Task objective >> List each different username that follows the words "posted by SE-user" in the forum thread about the size of fundamental particles, giving every name only once and in order of first appearance.

╭─ Passage for review

Do we have a well defined mathematical expression denoting the size of a fundamental particle with no internal structure (electron for example) ? If we do, how does it fit in with the uncertainty principle ? And if we don't then what exactly do the experiments reveal claiming radius of electron is of the order $10^{-18} m$ or something like that ? Also in this particular case, does this mean that the probability of the electron being within that radius is 1 and zero outside ? A proper clarification would be very helpful.

This post imported from StackExchange Physics at 2014-08-07 15:36 (UCT), posted by SE-user smiley06
asked Aug 6, 2014 in Theoretical Physics by smiley06 (40 points) [ no revision ]
possible duplicate of What is the mass density distribution of an electron?

This post imported from StackExchange Physics at 2014-08-07 15:36 (UCT), posted by SE-user John Rennie
The difference I see is the question about the uncertainty principle. And the answer to that probably is: there is no mass operator. I am not familiar with the Higgs-mechanism, but as I understand it, mass is a parameter (or emerges from one) of the theory. So there is nothing prohibiting you from measuring the mass (indirectly via position or momentum) to arbitrary precision.

This post imported from StackExchange Physics at 2014-08-07 15:36 (UCT), posted by SE-user M.Herzkamp
And about the mass measurement we have: physics.stackexchange.com/q/19424

This post imported from StackExchange Physics at 2014-08-07 15:36 (UCT), posted by SE-user jinawee
@M.Herzkamp But I am not concerned about mass, I just wanted to ask how exactly the size or radius of these point like particles are defined.

This post imported from StackExchange Physics at 2014-08-07 15:36 (UCT), posted by SE-user smiley06

3 Answers

+ 3 like - 0 dislike

Elementary particles are considered to be point-like, but not point particles.

''QED, or relativistic quantum field theory in general, is not based on the notion of ''point particles'', as one sees stated so often and yet so erroneously.'' (emphasis as in the original)

This quote from p.2 of the book
    O. Steinmann, 
    Perturbative quantum electrodynamics and axiomatic field theory, 
    Springer, Berlin 2000.
tells everything. 

A point particle is the idealization of a real particle seen from so far away that scattering of other particles is as if the given particle were a point. Specifically, a relativistic charged particle is considered to be a point particle at the energies of interest if its interaction with an external electromagnetic field can be accurately described by the Dirac equation.

╰─
╭─ Available data

Relaxed structures: Fm-3m Al(111) on P-3m1 Co2AlSi2(0001)

13 cells of Al(111) on 7 of Co2AlSi2(0001), with [4-1-3] along [5-4-10]; the film is strained by +1.3% and +1.3% in the plane and −0.9% along its normal. The learned potential PET-MAD placed the film on the substrate, for up to three pairs of terminations. DFT then relaxed up to 6 Å on each side of the interface, with the rest of the substrate held and the rest of the film rigid, and the same atoms of each slab alone.

The interface (Al99Co42Si42), relaxed in r2SCAN+rVV10:
183
Lattice="-1.9419 10.0906 0 -7.7678 -6.7271 0 0 0 40.32" pbc="T T F"
Si -7.768 -4.48 7.41
Si -5.826 -1.116 7.41
Si -1.942 -1.116 7.41
Si -7.768 2.247 7.41
Si -3.884 2.247 7.41
Si -5.826 5.611 7.41
Si -1.942 5.611 7.41
Co -7.766 -2.237 8.154
Co -3.882 -2.237 8.154
Co -5.824 1.126 8.154
Co -1.94 1.126 8.154
Co -7.766 4.49 8.154
Co -3.882 4.49 8.154
Co -1.94 7.853 8.154
Al -7.768 -6.721 8.823
Al -5.826 -3.358 8.823
Al -7.768 0.006 8.823
Al -3.884 0.006 8.823
Al -5.826 3.369 8.823
Al -1.942 3.369 8.823
Al -3.884 6.733 8.823
Co -7.768 -4.479 9.698
Co -5.826 -1.116 9.698
Co -1.942 -1.116 9.698
Co -7.768 2.248 9.698
Co -3.884 2.248 9.698
Co -5.826 5.611 9.698
Co -1.942 5.611 9.698
Si -7.768 -2.237 10.489
Si -3.884 -2.237 10.489
Si -5.826 1.126 10.489
Si -1.942 1.126 10.489
Si -7.768 4.49 10.489
Si -3.884 4.49 10.489
Si -1.942 7.853 10.489
Si -7.769 -4.483 11.924
Si -5.827 -1.119 11.924
Si -1.943 -1.119 11.924
Si -7.769 2.244 11.924
Si -3.885 2.244 11.924
Si -5.827 5.608 11.924
Si -1.943 5.608 11.924
Co -7.768 -2.242 12.76
Co -3.884 -2.242 12.76
Co -5.826 1.121 12.76
Co -1.942 1.121 12.76
Co -7.768 4.485 12.76
Co -3.884 4.485 12.76
Co -1.942 7.848 12.76
Al -5.826 -3.363 13.502
Al -7.768 0 13.502
Al -3.884 0 13.502
Al 0 0 13.502
Al -5.826 3.364 13.502
Al -1.942 3.364 13.502
Al -3.884 6.727 13.502
Co -7.768 -4.485 14.243
Co -5.826 -1.121 14.243
Co -1.942 -1.121 14.243
Co -7.768 2.242 14.243
Co -3.884 2.242 14.243
Co -5.826 5.606 14.243
Co -1.942 5.606 14.243
Si -3.873 -2.255 15.084
Si -7.764 -2.246 15.057
Si -5.825 1.127 15.093
Si -1.954 1.117 15.085
Si -7.758 4.481 15.091
Si -3.888 4.475 15.094
Si -1.935 7.858 15.083
Si -7.78 -4.487 16.457
Si -5.819 -1.141 16.457
Si -1.941 -1.129 16.509
Si -3.897 2.23 16.511
Si -7.763 2.253 16.512
Si -5.817 5.589 16.512
Si -1.931 5.61 16.457
Co -3.87 -2.284 17.332
Co -7.772 -2.245 17.26
Co -1.987 1.121 17.335
Co -1.921 7.88 17.329
Co -5.811 1.148 17.364
Co -7.751 4.456 17.36
Co -3.918 4.477 17.368
Al -5.81 -3.395 18.007
Al -7.755 0.025 18.003
Al -5.823 3.359 18.042
Al -1.98 3.353 18.017
Al -3.88 0.011 18.119
Al -3.896 6.724 18.111
Al -1.94 10.077 18.113
Co -7.797 -4.453 18.738
Co -5.843 -1.173 18.742
Co -1.892 5.609 18.738
Co -1.944 -1.126 18.86
Co -7.706 2.267 19.119
Co -5.832 5.531 19.15
Co -3.951 2.28 19.205
Si -7.766 -2.246 19.5
Si -3.967 -2.245 19.594
Si -5.859 0.93 19.617
Si -1.898 1.19 19.601
Si -7.919 4.588 19.617
Si -3.71 4.573 19.625
Si -1.903 7.78 19.59
Al -5.815 3.363 20.923
Al -7.86 -4.096 21.234
Al -6.106 -1.394 21.238
Al -1.544 5.496 21.235
Al -4.981 -4.069 21.478
Al -7.583 1.077 21.467
Al -2.948 3.01 21.493
Al -4.484 0.868 21.668
Al -8.636 3.491 21.705
Al -4.3 5.748 21.706
Al -3.373 -1.69 21.85
Al -1.692 0.424 21.868
Al -2.653 8.007 21.857
Al -6.426 -3.162 23.703
Al -7.63 -0.626 23.689
Al -1.456 3.798 23.718
Al -5.977 1.776 23.773
Al -4.346 4.038 23.807
Al -7.119 4.334 23.818
Al -7.994 -5.445 23.913
Al -4.857 -0.827 23.876
Al -3.117 1.535 23.901
Al -8.766 1.97 23.918
Al -2.668 6.309 23.901
Al -5.561 6.644 23.91
Al -1.933 -1.11 24.031
Al -6.555 -4.803 26.148
Al -4.912 -2.475 26.148
Al -7.75 -2.216 26.148
Al -3.269 -0.146 26.148
Al -6.107 0.112 26.148
Al -8.945 0.371 26.148
Al -1.626 2.182 26.148
Al -4.464 2.441 26.148
Al -7.302 2.7 26.148
Al -2.821 4.77 26.148
Al -5.659 5.028 26.148
Al -4.016 7.357 26.148
Al -2.373 9.685 26.148
Al -5.061 -4.114 28.424
Al -7.9 -3.855 28.424
Al -3.418 -1.785 28.424
Al -6.256 -1.526 28.424
Al -1.775 0.544 28.424
Al -4.613 0.802 28.424
Al -7.452 1.061 28.424
Al -2.97 3.131 28.424
Al -5.808 3.39 28.424
Al -8.647 3.648 28.424
Al -1.327 5.46 28.424
Al -4.165 5.718 28.424
Al -2.522 8.047 28.424
Al -6.403 -3.165 30.697
Al -1.922 -1.096 30.697
Al -4.76 -0.837 30.697
Al -7.598 -0.578 30.697
Al -0.278 1.233 30.697
Al -3.117 1.492 30.697
Al -5.955 1.75 30.697
Al -8.793 2.009 30.697
Al -1.473 3.82 30.697
Al -4.312 4.079 30.697
Al -7.15 4.338 30.697
Al -2.668 6.408 30.697
Al -5.507 6.666 30.697
Al -6.551 -4.81 32.997
Al -4.908 -2.481 32.997
Al -7.746 -2.222 32.997
Al -3.265 -0.152 32.997
Al -6.103 0.106 32.997
Al -8.941 0.365 32.997
Al -1.622 2.176 32.997
Al -4.46 2.435 32.997
Al -7.298 2.694 32.997
Al -2.817 4.763 32.997
Al -5.655 5.022 32.997
Al -4.012 7.351 32.997
Al -2.369 9.68 32.997

The strained slab of Fm-3m Al(111) alone (Al78), relaxed in r2SCAN+rVV10:
78
Lattice="-1.9419 10.0906 0 -7.7678 -6.7271 0 0 0 25.6" pbc="T T F"
Al -5.06 -4.133 7.073
Al -7.899 -3.874 7.073
Al -3.417 -1.805 7.073
Al -6.255 -1.546 7.073
Al -1.774 0.524 7.073
Al -4.612 0.783 7.073
Al -7.45 1.042 7.073
Al -2.969 3.111 7.073
Al -5.807 3.37 7.073
Al -8.646 3.629 7.074
Al -1.326 5.44 7.073
Al -4.164 5.699 7.074
Al -2.521 8.027 7.074
Al -6.417 -3.182 9.395
Al -1.936 -1.112 9.395
Al -4.774 -0.853 9.395
Al -7.612 -0.594 9.395
Al -0.292 1.217 9.395
Al -3.131 1.476 9.395
Al -5.969 1.734 9.395
Al -8.807 1.993 9.395
Al -1.487 3.804 9.395
Al -4.326 4.063 9.395
Al -7.164 4.322 9.395
Al -2.683 6.392 9.395
Al -5.521 6.65 9.395
Al -6.558 -4.822 11.662
Al -4.915 -2.493 11.662
Al -7.753 -2.235 11.662
Al -3.272 -0.165 11.662
Al -6.11 0.094 11.662
Al -8.948 0.353 11.662
Al -1.628 2.164 11.662
Al -4.466 2.422 11.662
Al -7.305 2.681 11.662
Al -2.823 4.751 11.662
Al -5.662 5.01 11.662
Al -4.018 7.338 11.662
Al -2.375 9.667 11.662
Al -5.064 -4.132 13.938
Al -7.902 -3.873 13.938
Al -3.421 -1.804 13.938
Al -6.259 -1.545 13.938
Al -1.778 0.525 13.938
Al -4.616 0.784 13.938
Al -7.454 1.043 13.938
Al -2.973 3.112 13.938
Al -5.811 3.371 13.938
Al -8.649 3.63 13.938
Al -1.329 5.441 13.938
Al -4.168 5.7 13.938
Al -2.525 8.028 13.938
Al -6.405 -3.184 16.211
Al -1.924 -1.114 16.211
Al -4.762 -0.855 16.211
Al -7.6 -0.597 16.211
Al -0.281 1.214 16.211
Al -3.119 1.473 16.211
Al -5.957 1.732 16.211
Al -8.796 1.991 16.211
Al -1.476 3.802 16.211
Al -4.314 4.06 16.211
Al -7.152 4.319 16.211
Al -2.671 6.389 16.211
Al -5.509 6.648 16.211
Al -6.554 -4.828 18.511
Al -4.91 -2.5 18.511
Al -7.749 -2.241 18.511
Al -3.267 -0.171 18.511
Al -6.106 0.088 18.511
Al -8.944 0.347 18.511
Al -1.624 2.158 18.511
Al -4.462 2.416 18.511
Al -7.301 2.675 18.511
Al -2.819 4.745 18.511
Al -5.657 5.004 18.511
Al -4.014 7.332 18.511
Al -2.371 9.661 18.511

Relaxed crystal structures

RaNiIO6 (P312), relaxed in r2SCAN:
{"group": "P312", "cell": {"a": 5.124, "c": 6.008}, "sites": [["Ra", "1a", 0, 0, 0], ["Ni", "1d", "1/3", "2/3", 0.5], ["I", "1f", "2/3", "1/3", 0.5], ["O", "6l", 0.3882, 0.0103, 0.6796]]}

RaNiMn2O6 (Cm), relaxed in r2SCAN:
{"group": "Cm", "cell": {"a": 4.997, "b": 8.662, "c": 6.507, "beta": 102.93}, "sites": [["Ra", "2a", 0.166, 0, 0.497], ["Ni", "2a", 0.0105, 0, -0.0087], ["Mn", "4b", 0.0166, 0.3329, 0.0029], ["O", "2a", 0.4147, 0, 0.1599], ["O", "4b", 0.8858, 0.1763, 0.1612], ["O", "2a", 0.6122, 0, 0.8397], ["O", "4b", 0.1466, 0.1781, 0.8411]]}

RaMnFe2O6 (Cm), relaxed in r2SCAN:
{"group": "Cm", "cell": {"a": 5.107, "b": 8.843, "c": 6.714, "beta": 105.56}, "sites": [["Ra", "2a", 0.16, 0, 0.513], ["Mn", "2a", -0.0258, 0, -0.0059], ["Fe", "4b", -0.0158, 0.3321, 0.0155], ["O", "2a", 0.3485, 0, 0.1613], ["O", "4b", 0.8775, 0.1575, 0.1635], ["O", "2a", 0.6041, 0, 0.8464], ["O", "4b", 0.0816, 0.1585, 0.8453]]}

RaMnCrO4 (Cc), relaxed in r2SCAN:
{"group": "Cc", "cell": {"a": 5.457, "b": 9.591, "c": 9.03, "beta": 90.56}, "sites": [["Ra", "4a", 0.018, 0.0055, 0.25], ["Mn", "4a", 1.005, 0.3281, 0.0469], ["Cr", "4a", 0.4993, 0.168, 0.9525], ["O", "4a", 0.936, 0.313, 0.2627], ["O", "4a", 0.3684, 0.3169, 0.0363], ["O", "4a", 0.8517, 0.5115, 0.0051], ["O", "4a", 0.8209, 0.1594, 0.9791]]}

RaCoCrO4 (Cc), relaxed in r2SCAN:
{"group": "Cc", "cell": {"a": 5.283, "b": 9.591, "c": 8.995, "beta": 91.06}, "sites": [["Ra", "4a", 0.018, 0.0081, 0.25], ["Co", "4a", 1.0033, 0.3274, 0.056], ["Cr", "4a", 0.5016, 0.1689, 0.9529], ["O", "4a", 0.9272, 0.311, 0.2631], ["O", "4a", 0.3689, 0.3138, 0.0429], ["O", "4a", 0.8708, 0.5079, 0.0086], ["O", "4a", 0.8374, 0.1652, 0.9753]]}

RaCuMn2O6 (Cm), relaxed in r2SCAN:
{"group": "Cm", "cell": {"a": 5.129, "b": 8.553, "c": 6.476, "beta": 101.86}, "sites": [["Ra", "2a", 0.16, 0, 0.5], ["Cu", "2a", 0.001, 0, -0.0061], ["Mn", "4b", 0.0135, 0.3352, 0.012], ["O", "2a", 0.443, 0, 0.184], ["O", "4b", 0.8776, 0.1729, 0.1629], ["O", "2a", 0.5846, 0, 0.8375], ["O", "4b", 0.15, 0.174, 0.8556]]}

RaMn2OsO6 (P1), relaxed in r2SCAN:
{"group": "P1", "cell": {"a": 5.504, "b": 5.227, "c": 6.584, "alpha": 81.59, "beta": 104.31, "gamma": 123.79}, "sites": [["Ra", "1a", 0.497, 0.667, 0.492], ["Os", "1a", -0.0441, -0.0401, -0.007], ["Mn", "1a", 0.2677, 0.6191, 0.9737], ["Mn", "1a", 0.6282, 0.2926, -0.0022], ["O", "1a", 0.3253, -0.0504, 0.1342], ["O", "1a", 0.0345, 0.3048, 0.1618], ["O", "1a", 0.6978, 0.6173, 0.161], ["O", "1a", 0.584, -0.0336, 0.8457], ["O", "1a", 0.876, 0.613, 0.8219], ["O", "1a", 0.2093, 0.2993, 0.8138]]}

RaYMn2O6 (Pmc21), relaxed in r2SCAN:
{"group": "Pmc2_1", "cell": {"a": 7.763, "b": 5.505, "c": 5.531}, "sites": [["Ra", "2a", 0, 0.2477, 0], ["Y", "2b", 0.5, 0.242, 0.047], ["Mn", "4c", 0.2601, 0.2487, 0.5076], ["O", "2a", 0, 0.2649, 0.5036], ["O", "2b", 0.5, 0.1909, 0.4838], ["O", "4c", 0.2629, 0.0166, 0.2357], ["O", "4c", 0.3021, 0.4861, 0.7684]]}

RaMn2ReO6 (P1), relaxed in r2SCAN:
{"group": "P1", "cell": {"a": 5.516, "b": 5.177, "c": 6.605, "alpha": 81.35, "beta": 103.43, "gamma": 122.87}, "sites": [["Ra", "1a", 0.497, 0.667, 0.492], ["Re", "1a", -0.0375, -0.0381, 0.0009], ["Mn", "1a", 0.2723, 0.6151, 0.9776], ["Mn", "1a", 0.6317, 0.2965, -0.0001], ["O", "1a", 0.3259, -0.0516, 0.1348], ["O", "1a", 0.0442, 0.2993, 0.1708], ["O", "1a", 0.6952, 0.605, 0.1689], ["O", "1a", 0.5971, -0.0335, 0.853], ["O", "1a", 0.8778, 0.6207, 0.826], ["O", "1a", 0.224, 0.31, 0.8165]]}

RaNiMn2O6 (Cm), relaxed in r2SCAN+U:
{"group": "Cm", "cell": {"a": 5.02, "b": 8.696, "c": 6.512, "beta": 102.97}, "sites": [["Ra", "2a", 0.166, 0, 0.497], ["Ni", "2a", 0.0099, 0, -0.0091], ["Mn", "4b", 0.0164, 0.3329, 0.0034], ["O", "2a", 0.4152, 0, 0.1608], ["O", "4b", 0.8854, 0.1766, 0.162], ["O", "2a", 0.6102, 0, 0.8397], ["O", "4b", 0.1472, 0.1787, 0.8409]]}

RaNiMn2O6 (Cmcm), relaxed in r2SCAN:
{"group": "Cmcm", "cell": {"a": 8.688, "b": 4.99, "c": 12.748}, "sites": [["Ra", "4c", 0, 0.7057, 0.25], ["Ni", "4a", 0, 0, 0], ["Mn", "8e", 0.3326, 0, 0], ["O", "8f", 0, 0.3548, 0.0799], ["O", "16h", 0.1772, 0.8237, 0.0794]]}

RaNiMn2O6 (P-31m), relaxed in r2SCAN:
{"group": "P-31m", "cell": {"a": 4.991, "c": 6.334}, "sites": [["Ra", "1b", 0, 0, 0.5], ["Ni", "1a", 0, 0, 0], ["Mn", "2c", "1/3", "2/3", 0], ["O", "6k", 0.3544, 0, 0.1606]]}

RaNiMn2O6 (C2/m), relaxed in r2SCAN:
{"group": "C2/m", "cell": {"a": 4.989, "b": 8.689, "c": 6.714, "beta": 108.2}, "sites": [["Ra", "2d", 0, 0.5, 0.5], ["Ni", "2a", 0, 0, 0], ["Mn", "4g", 0, 0.3328, 0], ["O", "4i", 0.7123, 0, 0.1598], ["O", "8j", 0.2429, 0.1772, 0.1586]]}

╰─

Result >> smiley06, John Rennie, M.Herzkamp, jinawee